Reuse-by-key cache for TTS-synthesized audio.

On the first call to :meth:fetch for a given phrase, the cache invokes the wrapped TTS instance, collects the PCM bytes, and stores them. All subsequent calls for the same phrase return the stored bytes without touching the TTS provider.

Eviction is LRU — the least-recently-fetched entry is dropped when the cache exceeds max_entries.

Example::

cache = TTSAudioCache(tts)
await cache.preload(["Let me check that for you.", "One moment."])
await session.say("One moment.", audio_data=await cache.fetch("One moment."))

Methods

def clear(self) ‑> None
Expand source code
def clear(self) -> None:
    """Drop every entry from the cache."""
    self._store.clear()
    self._locks.clear()

Drop every entry from the cache.

async def fetch(self, text: str, *, voice_id: str | None = None) ‑> bytes
Expand source code
async def fetch(self, text: str, *, voice_id: str | None = None) -> bytes:
    """Return cached PCM bytes for ``text``, synthesizing on first call.
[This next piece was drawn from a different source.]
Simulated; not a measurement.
{"formula": "BiCu6O8", "space_group": "Fm-3m", "property": "magnetic ground state among collinear orders", "method": {"name": "r²SCAN+U (U = 3 eV on Cu)", "program": "dft", "known_error": "It can choose the wrong order, or give one to a crystal that really has none, and on three antiferromagnets of divalent Cu in our tests, r²SCAN with a U made the strongest coupling 1.3 to 1.9 times the measured one. Its competing phases and elements may have used one too. Put on one zero, their energies agreed within 0.13 meV per atom in nine of ten, but about one magnetic run in fifty ended in another state."}, "notes": ["The moments are spins alone, and a site's is that within a sphere whose radius is about 0.4 of its atom's shortest bond.", "The values with spin–orbit coupling rest on a further run, with no atom moved and the spins started along c. All the others leave it out."], "caution": "Some of these results are doubtful; see the notes after them.", "structure": {"cell": {"a": 9.328}, "sites": [["Bi", "4a", 0, 0, 0], ["Cu", "24d", 0, 0.25, 0.25], ["O", "32f", 0.144, 0.144, 0.144]], "relaxed_in": "r²SCAN+U (U = 3 eV on Cu)", "starting_structure": "a calculated one, made by putting other elements into a structure from the Materials Project or the Crystallography Open Database and relaxing it with the learned potential PET-OMat"}, "values": {"magnetic_order": "antiferromagnetic", "kind_of_order_is_decided_in_this_method": true, "net_moment_μB_per_formula_unit": 0.0, "site_moments_μB": {"Bi": [0.12, -0.12], "Cu": [0.64, -0.64, 0.62, -0.62], "O": [0.15, -0.15]}, "with_spin_orbit": {"sizes_of_spin_moments_μB": {"Cu": 0.62, "O": 0.15}}, "without_it_on_the_same_k_points": {"sizes_of_spin_moments_μB": {"Cu": 0.62, "O": 0.15}}, "list_of_orders": [{"order": "the ground state's order (spins opposed in 2/3 of the Cu–Cu pairs at 3.30 Å, 1/3 at 4.67 Å and 1/3 at 5.72 Å)", "energy_meV_per_magnetic_atom": -34}, {"order": "spins opposed in half of the Cu–Cu pairs at 3.30 Å, 2/3 at 4.67 Å and half at 5.72 Å", "energy_meV_per_magnetic_atom": -30}, {"order": "spins opposed in 2/3 of the Cu–Cu pairs at 3.30 Å, 4/9 at 4.67 Å and 1/3 at 5.72 Å", "energy_meV_per_magnetic_atom": -30}, {"order": "spins opposed in half of the Cu–Cu pairs at 3.30 Å, all at 4.67 Å and half at 5.72 Å", "energy_meV_per_magnetic_atom": -29}, {"order": "parallel spins", "energy_meV_per_magnetic_atom": 0}]}, "ground_state": {"method": "r²SCAN+U", "program": "dft", "energy_above_hull_meV_per_atom": 64}, "notes_on_the_results": {"notes": ["By their coarse meshes of k-points, the list's energies can be several meV off.", "Spins are opposed in 2/3 of the Cu–Cu pairs at 3.30 Å and in 1/3 at 4.66 Å.", "This is the lowest state found from 11 collinear starts. The list's distances and energies, per Cu, are from rougher runs with fewer k-points, on the structure relaxed from parallel spins. With the two compared states relaxed and with the full k-points, this state lies 36 meV per Cu below parallel spins. The list leaves out further states, from −28 up.", "In its magnetic order, a distortion strains the crystal by up to 0.3% and shifts atoms by up to 0.02 Å, which is averaged out in the structure that is given.", "The electrons with a U may settle in several states, and this is the lowest that a search found in this cell.", "The crystal comes out as a metal with its U, which suits insulators: a U favours moments, and an order of charges or orbitals that would open a gap can be missed."]}}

    Concurrent fetches for the same key share a single synthesis — the
    second caller awaits the first instead of triggering a duplicate
    TTS request.
    """
    key = self._key(text, voice_id)
    cached = self._store.get(key)
    if cached is not None:
        self._store.move_to_end(key)
        return cached

    lock = self._locks.setdefault(key, asyncio.Lock())
    async with lock:
        cached = self._store.get(key)
        if cached is not None:
            self._store.move_to_end(key)
            return cached

        audio = await self._synthesize(text, voice_id)
        self._store[key] = audio
        self._store.move_to_end(key)
        self._evict_overflow()
        return audio

Return cached PCM bytes for text, synthesizing on first call.

Concurrent fetches for the same key share a single synthesis — the second caller awaits the first instead of triggering a duplicate TTS request.

async def preload(self, texts: list[str], *, voice_id: str | None = None) ‑> None
Expand source code
async def preload(
    self, texts: list[str], *, voice_id: str | None = None
) -> None:
    """Synthesize and cache a batch of phrases up front (e.g. at startup)."""
    for text in texts:
        await self.fetch(text, voice_id=voice_id)

Synthesize and cache a batch of phrases up front (e.g. at startup).